Where's the love... Er... Feedback

Joined
Sep 27, 2010
Posts
26
This is probably like asking for a public flogging, but here goes.

I recently posted the first story I've ever written, titled "His Pretty Pets". The first chapter has gotten over 20,000 views, but only about 2500 seem to have followed the series to the end.

I've had several people mark me as a favorite, however I've had only 4 comments. Only 1 of those described what they would have liked to see different.

While the positive comments and favorites stroke my ego, they do little to help me improve my stories. I have another story ready to post, but I've been holding off waiting for feedback from the first one.

I suppose, after reading some of the slams that the really good authors have put up with, I should be grateful that no one has savaged me yet. Feedback, however, would be greatly appreciated.
 
Be careful what you wish for, but it would help if you put a link to the story in the post.
 
Gatekeeper, hi, and welcome to the bearpit.

First, I think you muddle rude comments with valid criticism. It doesn't take much to differentiate and it all goes with putting yourself out there.

You are getting high scores but I must admit I don't understand why. I've only read the first 2 chapters but unless it was a review I would have clicked back earlier.

I can enjoy a good non consent/reluctance and appreciate most BDSM but you go much too far for me. Perhaps I'm just a girlie.

There are no fleshed-out characters or tension/interplay between the players. Your continual use of 'He', instead of developing the protag, takes a lot of the dynamic away as does your limited use of dialogue. In a situation like this, just as the Stockholm syndrome, you must play on the developing relationships between the players, but you don't.

Erotica thrives on interpersonal relationships but you close them off. In reality, this is a bit of a one-dimensional macho diatribe.

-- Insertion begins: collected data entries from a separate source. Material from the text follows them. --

| formula | theory | result |
|---|---|---|
| R3m GeTe(11-20)/P42/mmc PtS(101) heterojunction | r2SCAN+rVV10 with HSE06 band edges | valence band offset of GeTe with respect to PtS 0.735 eV; conduction band offset of GeTe with respect to PtS -0.126 eV |
| P42/mnm ZnSb2O6(100)/Imm2 SrSi6N8(100) heterojunction | r2SCAN+rVV10 with HSE06 band edges | valence band offset of ZnSb2O6 with respect to SrSi6N8 -1.76 eV; conduction band offset of ZnSb2O6 with respect to SrSi6N8 -3.39 eV |
| Fd-3m Ca2Ta2O7(100)/F-43m BN(110) heterojunction | r2SCAN+rVV10 with HSE06 band edges | valence band offset of Ca2Ta2O7 with respect to BN 1.45 eV; conduction band offset of Ca2Ta2O7 with respect to BN -0.634 eV |
| R-3m YOF(0001)/P63/mmc MoSe2(0001) heterojunction | r2SCAN+rVV10 with HSE06 band edges | valence band offset of YOF with respect to MoSe2 -2.16 eV; conduction band offset of YOF with respect to MoSe2 3.10 eV |
| Fd-3m Si(100)/P4/nmm LiOH(001) heterojunction | r2SCAN+rVV10 with HSE06 band edges | valence band offset of Si with respect to LiOH 1.49 eV; conduction band offset of Si with respect to LiOH -3.58 eV |
| P21/c ZnAs2(100)/I-4 Cu2ZnSnS4(001) heterojunction | r2SCAN+rVV10 with HSE06 band edges | valence band offset of ZnAs2 with respect to Cu2ZnSnS4 0.471 eV; conduction band offset of ZnAs2 with respect to Cu2ZnSnS4 0.0212 eV |
| Cmcm TlI(010)/Fd-3m Si(100) heterojunction, lattice match 3 | r2SCAN+rVV10 with HSE06 band edges | valence band offset of TlI with respect to Si -0.929 eV; conduction band offset of TlI with respect to Si 0.205 eV |
| Pnma Sr3SiO(100)/Fd-3m Ge(110) heterojunction | r2SCAN+rVV10 with HSE06 band edges | valence band offset of Sr3SiO with respect to Ge 0.0712 eV; conduction band offset of Sr3SiO with respect to Ge 0.0834 eV |
| Fd-3m Si(100)/I41/amd Mg2NF(001) heterojunction | r2SCAN+rVV10 with HSE06 band edges | valence band offset of Si with respect to Mg2NF 1.93 eV; conduction band offset of Si with respect to Mg2NF -0.626 eV |
| Pbcn CaB2O4(001)/R3m MoS2(0001) heterojunction | r2SCAN+rVV10 with HSE06 band edges | valence band offset of CaB2O4 with respect to MoS2 -1.58 eV; conduction band offset of CaB2O4 with respect to MoS2 4.23 eV |
| P63mc CdS(0001)A on Fm-3m PbS(111) | r2SCAN+rVV10 with HSE06 band edges | valence band offset of CdS with respect to PbS -1.57 eV; conduction band offset of CdS with respect to PbS 0.176 eV |
| I41/amd HfSiO4(101)/F-43m AlP(110) heterojunction | r2SCAN+rVV10 with HSE06 band edges | valence band offset of HfSiO4 with respect to AlP -2.27 eV; conduction band offset of HfSiO4 with respect to AlP 2.75 eV |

The overt mysogyny upset me: the treating of the two girls as needing to be cleansed, the arbitrary punishments - all that turned me off.

Perhaps I'm totally wrong, so ignore me, you are close to the magic pink 'H'.
 
I dare say that something like 95% of Lit's readers come here to read a story for personal gratification, not to help the author develop his/her stortytelling skills. If you go into posting stories recognizing this as reality, you'll save yourself a lot of "where's the appreciation?" angst.

No one clicking into Literotica owes anything to authors--not even reads.
 
Thank you

elfin_odalisque
Thank you for your comments. This is the type of feedback I'm looking for.

The use of "He" was an attempt to keep from humanizing him in the early part of the story. He is unknown to the girls and to the reader. He is only "Master" or "Sir". Later, as they grow closer, he is named.

As I considered the BDSM to be rather light, your comments are making me reconsider parts of my next story.

SR71plt
I am not looking for appreciation and I don't think the readers owe the authors anything. What I was hoping for was some critique from other, more experienced authors who might have read the stories. I have seen such comments left on other stories and just wondered why I wasn't receiving it.
 
elfin_odalisque
Thank you for your comments. This is the type of feedback I'm looking for.

The use of "He" was an attempt to keep from humanizing him in the early part of the story. He is unknown to the girls and to the reader. He is only "Master" or "Sir". Later, as they grow closer, he is named.

As I considered the BDSM to be rather light, your comments are making me reconsider parts of my next story.

SR71plt
I am not looking for appreciation and I don't think the readers owe the authors anything. What I was hoping for was some critique from other, more experienced authors who might have read the stories. I have seen such comments left on other stories and just wondered why I wasn't receiving it.

First, the impersonal/indefinite use of a pronoun when a sense of separation, mystery, impersonalization (as you say you've done) or internal identification is what the author wants to convey is a perfectly sound technique in writing. We've had several commenters on the board sopohmorically rant about a name not given to the protagonist in the openning paragraph. That's nonsense. Not doing so is perfectly acceptable to get the effect you say you were after.

Second, is your story entered in a contest here? That's the main context I've seen in which another author will comment on the story (usually trying to curry a vote for their own story). Most active authors here are busy writing, not reading, I think.